Knut Blikberg, our master dance instructor, is one of Voss's most accomplished folk dancers. He learned dancing as he grew up and has been dancing and performing for nearly thirty years. He has consistently ranked among the top dancers in many regional and national folk dance competitions. He has performed in over six European countries, and was a member of the group that performed at the Nordic Fest in Decorah, Iowa with Leif Rygg. He has performed on television several times, including a program from the Winter Olympics at Lillehammer. He teaches at the Ole Bull Academy in Voss and is also a noted dance teacher and collector of dance traditions from Western Norway.

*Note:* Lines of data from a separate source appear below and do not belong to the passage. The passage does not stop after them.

DFT results

Q: What does GGA-PBEsol give for the Pd₄ZnAl (100) surface [Pmn2₁, orthorhombic] (4.1 Å thick layer)?
A: The average distance from each atom to its closest neighbor is 2.516 Å, the z_max − z_min of the slab's atomic positions is 2.524 Å and the minimum interatomic distance is 2.417 Å.

Q: What does GGA-PBEsol give for the L21 Co₂FeAl (110) surface (8.0 Å thick layer)?
A: The average distance from each atom to its closest neighbor is 2.387 Å, the z_max − z_min of the slab's atomic positions is 6.236 Å and the minimum interatomic distance is 2.359 Å.

Q: What does GGA-PBEsol give for the ZrCd₂ (110) surface [I4/mmm, tetragonal] (11.0 Å thick layer)?
A: The average distance from each atom to its closest neighbor is 3.001 Å, the z_max − z_min of the slab's atomic positions is 8.874 Å and the minimum interatomic distance is 2.971 Å.

Task: estimate the GGA-PBE result for the (110) surface of Ta2NbRu3 [P4/mmm] (8.7 Å film).
Answer: average distance from each atom to its closest neighbor 2.638 Å, z_max − z_min of the slab's atomic positions 6.806 Å and minimum interatomic distance 2.547 Å

Task: estimate the GGA-PBE result for a (100)-oriented surface of NbP (niobium phosphide) [I4₁md, tetragonal] (6.7 Å thick layer).
Answer: average distance from each atom to its closest neighbor 2.459 Å, z_max − z_min of the slab's atomic positions 5.286 Å and minimum interatomic distance 2.405 Å

Q: What does GGA-PBE give for the (11-20) surface of TaNbC2 [P-6m2] (9.3 Å film)?
A: The average distance from each atom to its closest neighbor is 2.160 Å, the z_max − z_min of the slab's atomic positions is 7.670 Å and the minimum interatomic distance is 2.054 Å.

Task: estimate the GGA-PBE result for the monoclinic strontium zinc tungstate (010) surface (8.5 Å thick layer).
Answer: average distance from each atom to its closest neighbor 1.994 Å, z_max − z_min of the slab's atomic positions 8.092 Å and minimum interatomic distance 1.792 Å

Q: What does GGA-PBE give for a (001) film of YAs (yttrium arsenide) (~12 Å thick, outermost Y replaced by Lu)?
A: The average distance from each atom to its closest neighbor is 2.846 Å, the thickness between the outermost atoms is 8.858 Å and the distance from a substituted site to the nearest host atom in the film is 2.775 Å.

Q: What does GGA-PBEsol give for the hcp palladium (101̄0) surface (11.8 Å thick layer)?
A: The average distance from each atom to its closest neighbor is 2.688 Å, the z_max − z_min of the slab's atomic positions is 9.765 Å and the minimum interatomic distance is 2.680 Å.

Q: What does PBE+D3(BJ) give for a sheet of Bi₃SbSeTe₅ [Cm, monoclinic] (3-layer stack)?
A: The average distance from each atom to its closest neighbor is 3.003 Å, the thickness between the outermost atoms is 27.79 Å and the average layer-to-layer distance is 10.09 Å.

Task: estimate the GGA-PBEsol result for a (100) film of TiSi (titanium monosilicide) (~13 Å thick, outermost Si replaced by C).
Answer: average distance from each atom to its closest neighbor 2.288 Å, thickness between the outermost atoms 11.01 Å and distance from a substituted site to the nearest host atom in the film 2.051 Å

Q: What does GGA-PBEsol give for the (11-20) surface of CuPt-ordered InGaAs2 [R3m] (4.2 Å film)?
A: The average distance from each atom to its closest neighbor is 2.464 Å, the z_max − z_min of the slab's atomic positions is 2.799 Å and the minimum interatomic distance is 2.413 Å.

Q: What does GGA-PBEsol give for a (110)-oriented surface of tetrataenite (NiFe) (10.5 Å thick layer)?
A: The average distance from each atom to its closest neighbor is 2.446 Å, the z_max − z_min of the slab's atomic positions is 8.715 Å and the minimum interatomic distance is 2.423 Å.

Q: What does GGA-PBEsol give for the (11-20) surface of rhombohedral GeSe [R3m] (15.7 Å film)?
A: The average distance from each atom to its closest neighbor is 2.585 Å, the z_max − z_min of the slab's atomic positions is 13.75 Å and the minimum interatomic distance is 2.509 Å.

Q: What does GGA-PBEsol give for the C54 titanium disilicide (001) surface [Fddd, orthorhombic] (10.6 Å thick layer)?
A: The average distance from each atom to its closest neighbor is 2.508 Å, the z_max − z_min of the slab's atomic positions is 8.511 Å and the minimum interatomic distance is 2.484 Å.

Task: estimate the GGA-PBEsol result for the L12 Fe₃Pt (111) surface [Pm3̄m, cubic] (4.2 Å thick layer).
Answer: average distance from each atom to its closest neighbor 2.560 Å, z_max − z_min of the slab's atomic positions 2.110 Å and minimum interatomic distance 2.548 Å

Task: estimate the GGA-PBEsol result for the (100) surface of rutile TiO2 [P42/mnm] (13.8 Å film).
Answer: average distance from each atom to its closest neighbor 1.870 Å, z_max − z_min of the slab's atomic positions 13.42 Å and minimum interatomic distance 1.830 Å

Q: What does GGA-PBEsol give for the (001) surface of beta-SbO2 [C2/c] (11.8 Å film)?
A: The average distance from each atom to its closest neighbor is 1.973 Å, the z_max − z_min of the slab's atomic positions is 11.24 Å and the minimum interatomic distance is 1.918 Å.

Q: What does GGA-PBE give for the (11-20) surface of SnCSi6 [R3m] (7.5 Å film)?
A: The average distance from each atom to its closest neighbor is 2.128 Å, the z_max − z_min of the slab's atomic positions is 5.859 Å and the minimum interatomic distance is 1.901 Å.

Q: What does GGA-PBE give for the TiMo₃N₂ (100) surface [Imm2, orthorhombic] (8.5 Å thick layer)?
A: The average distance from each atom to its closest neighbor is 2.060 Å, the z_max − z_min of the slab's atomic positions is 6.724 Å and the minimum interatomic distance is 2.008 Å.

Task: estimate the GGA-PBE result for a (010)-oriented surface of Al₂O₃ (aluminum oxide) [Pnnm, orthorhombic] (9.7 Å thick layer).
Answer: average distance from each atom to its closest neighbor 1.719 Å, z_max − z_min of the slab's atomic positions 9.134 Å and minimum interatomic distance 1.687 Å

Task: estimate the GGA-PBEsol result for the WMoSi₄ (010) surface [Cmmm, orthorhombic] (11.7 Å thick layer).
Answer: average distance from each atom to its closest neighbor 2.546 Å, z_max − z_min of the slab's atomic positions 10.23 Å and minimum interatomic distance 2.503 Å

Q: What does GGA-PBEsol give for the (100) surface of InAl2PAs2 [I-4m2] (10.1 Å film)?
A: The average distance from each atom to its closest neighbor is 2.435 Å, the z_max − z_min of the slab's atomic positions is 8.821 Å and the minimum interatomic distance is 2.347 Å.

Task: estimate the GGA-PBEsol result for the beta-silicon nitride (0001) surface [P6₃/m, hexagonal] (5.8 Å thick layer).
Answer: average distance from each atom to its closest neighbor 1.665 Å, z_max − z_min of the slab's atomic positions 4.838 Å and minimum interatomic distance 1.614 Å

Task: estimate the GGA-PBEsol result for the LaIn₃ (111) surface [Pm3̄m, cubic] (10.8 Å thick layer).
Answer: average distance from each atom to its closest neighbor 3.231 Å, z_max − z_min of the slab's atomic positions 8.170 Å and minimum interatomic distance 3.141 Å

Q: What does GGA-PBEsol give for the Mo₂CoS₄ (100) surface [C2/m, monoclinic] (11.0 Å thick layer)?
A: The average distance from each atom to its closest neighbor is 2.253 Å, the z_max − z_min of the slab's atomic positions is 10.13 Å and the minimum interatomic distance is 2.183 Å.

Q: What does GGA-PBEsol give for a (010)-oriented surface of AlTaO₄ (aluminum tantalate) [Pbcn, orthorhombic] (11.3 Å thick layer)?
A: The average distance from each atom to its closest neighbor is 1.839 Å, the z_max − z_min of the slab's atomic positions is 10.08 Å and the minimum interatomic distance is 1.773 Å.

Q: What does GGA-PBEsol give for the (100) surface of Hf2GaSi [Pmn21] (3.7 Å film)?
A: The average distance from each atom to its closest neighbor is 2.624 Å and the z_max − z_min of the slab's atomic positions is 2.559 Å.

Q: What does GGA-PBE give for the chalcopyrite beryllium silicon nitride (110) surface (7.2 Å thick layer)?
A: The average distance from each atom to its closest neighbor is 1.707 Å, the z_max − z_min of the slab's atomic positions is 5.883 Å and the minimum interatomic distance is 1.616 Å.

Q: What does r²SCAN give for the chalcopyrite MgSnAs₂ (110) surface [I4̄2d, tetragonal] (8.6 Å thick layer)?
A: The average distance from each atom to its closest neighbor is 2.575 Å, the z_max − z_min of the slab's atomic positions is 7.165 Å and the minimum interatomic distance is 2.496 Å.

Task: estimate the GGA-PBEsol result for the CoNiAl₂ (110) surface [P4/mmm, tetragonal] (4.0 Å thick layer).
Answer: average distance from each atom to its closest neighbor 2.455 Å, z_max − z_min of the slab's atomic positions 2.188 Å and minimum interatomic distance 2.452 Å

Q: What does GGA-PBE give for the (11-20) surface of InBP2 [R3m] (3.7 Å film)?
A: The average distance from each atom to its closest neighbor is 2.050 Å, the z_max − z_min of the slab's atomic positions is 2.700 Å and the minimum interatomic distance is 1.875 Å.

| Formula | Space group | System | Theory | Volume [A^3/atom] |
|---|---|---|---|---|
| CsRbK2Pt2Te4 | No. 5 | -0.5% biaxial strain in the (010) plane | DFT (r2SCAN) | 34.9 |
ordered Rb₀.₅Na₀.₅TlBr₄ in I4̄, tetragonal by r2SCAN+rVV10 => Rb-site V_zz 0.145 ×10²¹ V/m², quadrupole asymmetry parameter for rubidium 0.00, Rb quadrupolar coupling magnitude 0.470 MHz, Rb NQR frequency ν_NQR (highest line) 0.235 MHz, Na-site V_zz 0.22 ×10²¹ V/m², quadrupole asymmetry parameter for sodium 0.00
First-principles data

* the aqueous oxidation of the Si-H bond of Si(OH)3-H by H2O2, 3 further explicit waters, etchant at 1 mol/L, multistep oxidation: LC-ωPBE-D3(BJ)/SMD//B3LYP-D4 (remark: this method missed its lab check; the change with temperature is unreliable) log10 of the Eyring rate constant per bond (s⁻¹) at 80 °C and 1 M etchant -10.4
* the aqueous cleavage of the Ga-N bond of [Ga(OH)3-NH2]⁻ (a cluster model of GaN in an alkali) by F⁻, 3 further explicit waters, etchant at 1 mol/L, a path on which the metal first binds the new group: ωB97M-V/C-PCM//B3LYP-D4 (remark: this method missed its lab check; the change with temperature is unreliable; continuum solvation is poor at so high a charge; the metal has fewer neighbors than in many solids, so may react far more easily than its film; the metal may hold too few waters; ωB97M-V's barriers on metals are below measured ones) log10 of the Eyring rate constant per bond (s⁻¹) at 80 °C and 1 M etchant 3.6
* Si-Cl bond cleavage in SiH(SiH3)2-Cl (cluster model of halogen-etched Si) by aqueous OH⁻, 3 additional explicit water molecules, 1 M etchant, direct pathway without adduct formation: ωB97M-V/C-PCM//B3LYP-D4 (remark: this method missed its lab check; the change with temperature is unreliable; rough, as its top isn't a saddle) log10 of the Eyring rate constant per bond (s⁻¹) at 80 °C and 1 M etchant 5.6
* aqueous cleavage of the Si-O bond of Si(CH3)3-OSi(CH3)2(OSi(CH3)3) by OH⁻, 3 added explicit waters, c(etchant) = 1 mol/L, along the associative path: LC-ωPBE-D3(BJ)/SMD//B3LYP-D4 (remark: this method missed its lab check; the change with temperature is unreliable) log10 of the Eyring rate constant per bond (s⁻¹) at 80 °C and 1 M etchant -3.2
* Si-H cleavage reaction between the OH⁻ anion and SiGe in aqueous media (cluster model: Si(GeH3)3-H), 3 added explicit waters, c(etchant) = 1 mol/L, along the associative path: ωB97M-V/C-PCM//B3LYP-D4 (remark: this method missed its lab check; the change with temperature is unreliable) log10 of the Eyring rate constant per bond (s⁻¹) at 80 °C and 1 M etchant 0.2
* Si–N bond cleavage by F⁻ in the silicon nitride cluster model Si(OH)3-NH2 in aqueous solution, 2 added explicit waters, c(etchant) = 1 mol/L, along the associative path: ωB97M-V/C-PCM//B3LYP-D4 (remark: this method missed its lab check; the change with temperature is unreliable; ωB97M-V's Si-N barriers are far below those from measured etch rates) log10 of the Eyring rate constant per bond (s⁻¹) at 80 °C and 1 M etchant 5.9
* Si–Sn bond oxidation in SiF3-SnH3 (SiGeSn model cluster) by aqueous HO2⁻, microsolvated by 3 additional H2O, c(etchant) = 1 mol/L, oxidation in multiple steps: ωB97M-V/C-PCM//B3LYP-D4 (remark: this method missed its lab check; the change with temperature is unreliable; B3LYP-D4 and ωB97M-V disagree, so the saddle may be misplaced) log10 of the Eyring rate constant per bond (s⁻¹) at 80 °C and 1 M etchant 5.8
* the aqueous cleavage of the Si-O bond of Si(CH3)(OH)2-OSi(OH)3 (a cluster model of a low-k organosilicate) by water (helped by H3PO4), 3 further explicit waters, etchant at 1 mol/L, direct path with no adduct: LC-ωPBE-D3(BJ)/SMD//B3LYP-D4 (remark: this method missed its lab check; the change with temperature is unreliable) log10 of the Eyring rate constant per bond (s⁻¹) at 80 °C and 1 M etchant -1.5, log10 of the Eyring rate constant per bond (s⁻¹) at 160 °C and 1 M etchant -1.1
* acetic acid attack in water that cleaves the Ge–O bond of a Ge(OH)3-OGe(OH)3 cluster used to model GeO2, 3 added explicit waters, c(etchant) = 1 mol/L, along the associative path: PBE0-D3(BJ)/SMD//B3LYP-D4 (remark: this method missed its lab check; the change with temperature is unreliable) log10 of the Eyring rate constant per bond (s⁻¹) at 80 °C and 1 M etchant 4.6
* breaking of the Hf-O bond by H3PO4(aq) in hafnium silicate modeled as the cluster HfF3-OSi(OH)3, 1 M etchant, 3 more waters treated explicitly, bond from the metal to the incoming group forms first: PBE0-D3(BJ)/SMD//B3LYP-D4 (remark: this method missed its lab check; the change with temperature is unreliable; rough, as its top isn't a saddle; the metal has fewer neighbors than in many solids, so may react far more easily than its film; the metal may hold too few waters; ωB97M-V's barriers on metals are below measured ones; forms with a further bridge, which can be much lower, were left out) log10 of the Eyring rate constant per bond (s⁻¹) at 80 °C and 1 M etchant 4.5, log10 of the Eyring rate constant per bond (s⁻¹) at 160 °C and 1 M etchant 6.0
* aqueous Si(OH)3-OSi(OH)F2 + HF + H3O⁺ reaction (Si–O cleavage, SiO2 cluster model), associative mechanism, 3 additional explicit waters, preformed etchant complex at 1 mol/L: r²SCAN-D4/SMD//B3LYP-D4 (remark: this method missed its lab check; the change with temperature is unreliable) lg(k/s⁻¹) per bond from Eyring theory at 80 °C and c(preassociated etchant) = 1 mol/L 3.2
* aqueous cleavage of the Si-Cl bond of Si(OSiH3)(OH)2-Cl (a cluster model of SiO2 with leftover Cl) by F⁻, 3 added explicit waters, c(etchant) = 1 mol/L, along the associative path: ωB97M-V/C-PCM//B3LYP-D4 (remark: this method missed its lab check; the change with temperature is unreliable) log10 of the Eyring rate constant per bond (s⁻¹) at 80 °C and 1 M etchant 8.8
* aqueous cleavage of the Si-O bond of SiF3-OAs(OH)2 (a cluster model of arsenic-doped oxide) by water, model with 3 extra explicit waters, reacting associatively in pure water: LC-ωPBE-D3(BJ)/SMD//B3LYP-D4 (remark: this method missed its lab check; the change with temperature is unreliable) log10 of the pseudo-first-order Eyring rate constant per bond in s⁻¹ at 80 °C in pure water 7.3, log10 of the pseudo-first-order Eyring rate constant per bond in s⁻¹ at 160 °C in pure water 6.8
* Mo–O bond cleavage in MoO2(OH)-OMoO2OH (a cluster model of MoO3) by HBr in aqueous solution, extra explicit H2O: 3, etchant: 1 mol/L, preassociated, pathway: metal binds incoming ligand first: ωB97M-V/C-PCM//B3LYP-D4 (remark: this method missed its lab check; the change with temperature is unreliable; the vibrations don't confirm a saddle; the metal has fewer neighbors than in many solids, so may react far more easily than its film; the metal may hold too few waters; ωB97M-V's barriers on metals are below measured ones; forms with a further bridge, which can be much lower, were left out) lg(k/s⁻¹) per bond from Eyring theory at 80 °C and c(preassociated etchant) = 1 mol/L 5.0
* bond-breaking attack of water aided by F⁻ on the Si–Si bond of the Si model cluster Si(SiH3)(OH)2-SiH3 in aqueous solution, 3 added explicit waters, c(etchant) = 1 mol/L, along the associative path: ωB97M-V/C-PCM//B3LYP-D4 (remark: this method missed its lab check; the change with temperature is unreliable) log10 of the Eyring rate constant per bond (s⁻¹) at 80 °C and 1 M etchant 1.4
* HO2⁻ oxidation of the silicon–hydrogen bond of SiF3-H in aqueous medium, microsolvated by 3 additional H2O, c(etchant) = 1 mol/L, oxidation in multiple steps: ωB97M-V/C-PCM//B3LYP-D4 (remark: this method missed its lab check; the change with temperature is unreliable; probably too high, as this functional overestimates saddles with a long O-O bond) log10 of the Eyring rate constant per bond (s⁻¹) at 80 °C and 1 M etchant -0.1
* Si-N hydrolysis in Si(NHSiH3)3-NH2 (SiN cluster model, aqueous, F⁻-assisted), 3 added explicit waters, c(etchant) = 1 mol/L, along the associative path: PBE0-D3(BJ)/SMD//B3LYP-D4 (remark: this method missed its lab check; the change with temperature is unreliable; ωB97M-V's Si-N barriers are far below those from measured etch rates) log10 of the Eyring rate constant per bond (s⁻¹) at 80 °C and 1 M etchant -3.7
* water-induced Si–Si bond scission in the Si(OH)3-SiH3 cluster model of silicon in aqueous solution, no further explicit waters, etchant at 1 mol/L, direct path with no adduct: ωB97M-V/C-PCM//B3LYP-D4 (remark: this method missed its lab check; the change with temperature is unreliable) log10 of the pseudo-first-order Eyring rate constant per bond in s⁻¹ at 80 °C in pure water -10.1, log10 of the pseudo-first-order Eyring rate constant per bond in s⁻¹ at 160 °C in pure water -6.6
* the aqueous oxidation of the Si-Ge bond of Si(GeH3)(OH)2-GeH3 (a cluster model of SiGe) by peracetic acid, 3 further explicit waters, etchant at 1 mol/L, multistep oxidation: ωB97M-V/C-PCM//B3LYP-D4 (remark: this method missed its lab check; the change with temperature is unreliable; ωB97M-V's barriers for Ge and SiGe are far above those from measured etch rates) log10 of the Eyring rate constant per bond (s⁻¹) at 80 °C and 1 M etchant -1.5
* the aqueous cleavage of the Si-H bond of Si(OH)3-H by water, 3 further explicit waters, in pure water, associative path: ωB97M-V/C-PCM//B3LYP-D4 (remark: this method missed its lab check; the change with temperature is unreliable) log10 of the pseudo-first-order Eyring rate constant per bond in s⁻¹ at 80 °C in pure water -4.7, log10 of the pseudo-first-order Eyring rate constant per bond in s⁻¹ at 160 °C in pure water -3.0
* the aqueous cleavage of the Ge-Ge bond of Ge(GeH3)(OH)2-GeH3 (a cluster model of germanium) by water (helped by H3PO4), 3 further explicit waters, etchant at 1 mol/L, direct path with no adduct: r²SCAN-D4/SMD//B3LYP-D4 (remark: this method missed its lab check; the change with temperature is unreliable; ωB97M-V's barriers for Ge and SiGe are far above those from measured etch rates) log10 of the Eyring rate constant per bond (s⁻¹) at 80 °C and 1 M etchant -7.3, log10 of the Eyring rate constant per bond (s⁻¹) at 160 °C and 1 M etchant -5.6
* bond-breaking attack of water aided by F⁻ on the Si–Si bond of the Si model cluster Si(SiH3)2(OH)-SiH3 in aqueous solution, 3 additional explicit water molecules, 1 M etchant, direct pathway without adduct formation: r²SCAN-D4/SMD//B3LYP-D4 (remark: this method missed its lab check; the change with temperature is unreliable) log10 of the Eyring rate constant per bond (s⁻¹) at 80 °C and 1 M etchant -1.3
* Si–Si bond rupture in aqueous medium with H3PO4 as the etching species (silicon represented by the cluster SiH(SiH3)(OH)–SiH3), 3 additional explicit water molecules, 1 M etchant, direct pathway without adduct formation: LC-ωPBE-D3(BJ)/SMD//B3LYP-D4 (remark: this method missed its lab check; the change with temperature is unreliable) log10 of the Eyring rate constant per bond (s⁻¹) at 80 °C and 1 M etchant -6.7, log10 of the Eyring rate constant per bond (s⁻¹) at 160 °C and 1 M etchant -5.1
* aqueous cleavage of the Si-Si bond of Si(SiH3)(CH3)(OH)-SiH3 (a cluster model of silicon with carbon) by F⁻, 3 added explicit waters, c(etchant) = 1 mol/L, along the associative path: ωB97M-V/C-PCM//B3LYP-D4 (remark: this method missed its lab check; the change with temperature is unreliable) log10 of the Eyring rate constant per bond (s⁻¹) at 80 °C and 1 M etchant 4.1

He has also run a farm in Voss together with his wife, Anna.
Andrea Een developed mastery of the Hardanger fiddle through seven research trips to Norway from 1979 through 1992. She has learned in direct tradition from Norwegian master fiddlers such as Lars Skjervheim (Voss), Gunnar Stubseid (Setesdal), Vidar Lande (Setesdal/Telemark), and Hauk Buen (Telemark). She is an associate professor of music at St. Olaf College in Northfield, Minnesota where she teaches violin, viola, chamber music and Hardanger fiddle. She has a doctor of musical arts in violin performance and literature with a minor in ethnomusicology from the University of Illinois Champaign-Urbana, where her doctoral dissertation was on the hardingfele. Since 1980, Dr. Een has given over 100 lecture recitals in America and around the world. She was a featured performer on the Minnesota Historical Society recording, "Norwegian-American Music from Minnesota, Old-Time and Traditional Favorites." In 1987, she was invited to give a lecture on Norwegian-American musical traditions at the landskappleik (Norway's most important folk music festival and competition) in Sogndal, Norway. She has also been featured on Norwegian television in a series, Dem Som Dro Vest (Those Who Went West), about Norwegian traditional music in the Upper Midwest and has been interviewed on Norwegian radio. Dr. Een is a founder, board member, and life member of the HFAA. She has taught at the organization's annual workshops for ten years.
The most prominent Hardanger fiddle player in the US, Loretta Kelley of Washington, D.C. is an outstanding performer and teacher. She began serious study of the instrument in 1979, when she made the first of many trips to Norway. Loretta has taught and performed extensively throughout the United States and has written several magazine articles about the hardingfele, and a book of tune transcriptions. From 1991-1994, she served as president of the HFAA, and in 1994 her playing was featured in an hour-long program on Norwegian radio. Her first recording, Dansekveld, was released in 1990, and she has recently released a new CD, Amerikaspel.
Karen Torkelson Solgaard, from Minneapolis, Minnesota, taught beginning-level hardingfele at the HFAA annual meeting in 1997. She served as editor of the HFAA's Sound Post for three years as is now the organization's Vice President. Karen has been an organizer of the Twin Cities Hardingfelelag and is a musician with Det Norske Folkedanslaget in Minneapolis. She has also taught strings at a local Waldorf School.
Also assisting with instruction were Karin Løberg Code of Kalamazoo, Michigan, and Becky Weis of Minneapolis, Minnesota. Both have studied with many Norwegian master fiddlers both in the USA and in Norway and have taught at numerous workshops around the country.
Ron Poast, from Black Earth, Wisconsin, has been making instruments for 25 years and Hardanger fiddles for 13 years. His instruments have been featured in a touring exhibition of Wisconsin folk art organized by Wisconsin's John M. Kohler Arts Center.